Sandy riverbed shoal under anthropogenic activities: The sandy reach of the Yangtze River, China

Large-scale reservoirs change downstream water and sediment conditions, causing adaptive adjustments in erosion and deposition along the riverbed, ultimately impacting sandbar morphology. This study examined the sandy reaches downstream of the China Three Gorges Project along the Yangtze River for river erosion and siltation, riverbed morphology, beach evolution, and other physical processes over the past 40 years, to explain the evolution of river geomorphology under human activities, such as reservoirs, improvement projects, and sand mining. The Shashi reach is approximately 52 km in length; it is the first sandy riverbed downstream of the China Three Gorges Dam. Analysis of topographic data from 1975 to 2018 showed that decreased sediment from the basin resulted in increased riverbed erosion (93.1%, in low-water channel), with sand mining activities destroying the integrity of the central bar. Simultaneously, total sandbar area decreased, thalwegs deepened, river morphological coefficients decreased, and the riverbed became narrower and deeper. The erosion and deposition patterns of the Shashi reach beach and channel have changed from "low shoal erosion-high shoal deposition" to "both low and high shoal erosion". Additionally, waterway engineering has changed sandbar boundaries, and impacted the evolution of interactions among beach groups.
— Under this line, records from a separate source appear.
According to ML-r2SCAN meta-GGA, a neutral Mg vacancy in Ag2MgO2 (space group Immm) (Mg-rich) has a formation enthalpy of 7.16 eV.

According to ML-r2SCAN meta-GGA, a neutral Pd vacancy in Pd2SeS (space group P-4m2) (Pd-rich) has a formation enthalpy of 1.87 eV.

According to ML-r2SCAN meta-GGA, a neutral Nb vacancy defect in orthorhombic Nb₂HfGe (space group Cmcm) (Nb-rich) has a formation enthalpy of 2.59 eV.

According to ML-r²SCAN+rVV10, a neutral O vacancy defect in scheelite-type potassium perrhenate (O-rich) has a formation enthalpy of 4.29 eV.

At the ML-r2SCAN meta-GGA level, a neutral O vacancy in OsSbO (space group P21/c) (O-rich) shows a formation enthalpy of 4.17 eV.

According to ML-r2SCAN meta-GGA, a neutral Ir vacancy defect in orthorhombic Ir₃Mg₅ (space group Cmmm) (Ir-rich) has a formation enthalpy of 0.90 eV.

According to ML-r2SCAN meta-GGA, a neutral W vacancy defect in tetragonal WO₃ (tungsten(VI) oxide) (space group P4/ncc) (W-rich) has a formation enthalpy of 13.87 eV.

At the ML-r2SCAN meta-GGA level, a neutral Mg vacancy defect in hexagonal In₂Ni₃Mg (space group P6/mmm) (Mg-rich) shows a formation enthalpy of 2.04 eV.

At the ML-r²SCAN+rVV10 level, a neutral Ag vacancy in AgV2Te4 (space group Pm) (Ag-rich) shows a formation enthalpy of 0.19 eV.

According to ML-r2SCAN meta-GGA, a neutral Ir vacancy defect in tetragonal Ta₂₆Hf₁₆Ir₁₉ (space group I4/mmm) (Ir-rich) has a formation enthalpy of 1.98 eV.

According to ML-r²SCAN+U, a neutral P vacancy in BaFe2Nb2(PO4)6 (space group R3) (P-rich) has a formation enthalpy of 12.01 eV.

According to ML-r2SCAN meta-GGA, a neutral N vacancy in Zr4CoN2 (space group Cmcm) (N-rich) has a formation enthalpy of 4.26 eV.

At the ML-r²SCAN+U level, a neutral Cu vacancy defect in triclinic CuCa₂TeO₆ (space group P1̄) (Cu-rich) shows a formation enthalpy of 3.29 eV.

According to ML-r2SCAN meta-GGA, a neutral Tb vacancy in TbRuZnB (space group P212121) (Tb-rich) has a formation enthalpy of 3.92 eV.

At the ML-r2SCAN meta-GGA level, a neutral O vacancy defect in tetragonal V₄Lu₃TlO₁₆ (space group P4̄m2) (O-rich) shows a formation enthalpy of 2.21 eV.

At the ML-r2SCAN meta-GGA level, a neutral B vacancy defect in tetragonal Al₂B (space group I4/mcm) (B-rich) shows a formation enthalpy of 1.28 eV.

Under quasi-natural conditions, strong interactions occur in sandbar evolution, such as the development of the Taipingkou Channel Bar (TPKCB), which led to Lalinzhou Point Bar (LLZPB) erosion, tail section widening, as well as Sanbatan (SBT) shrinkage and recession of its eastward edge. Owing to the implementation of waterway engineering, the linkage between the TPKCB and the upper section of the LLZPB weakened. The widening of the lower section of the latter has caused the SBT to shrink further and shift westward. Changes in the morphologies and dynamic axes of upstream beach groups have resulted in a sharp reduction of incoming sediment causing the downstream Jinchengzhou Point Bar (JCZPB) to gradually evolve into a shrunken channel bar.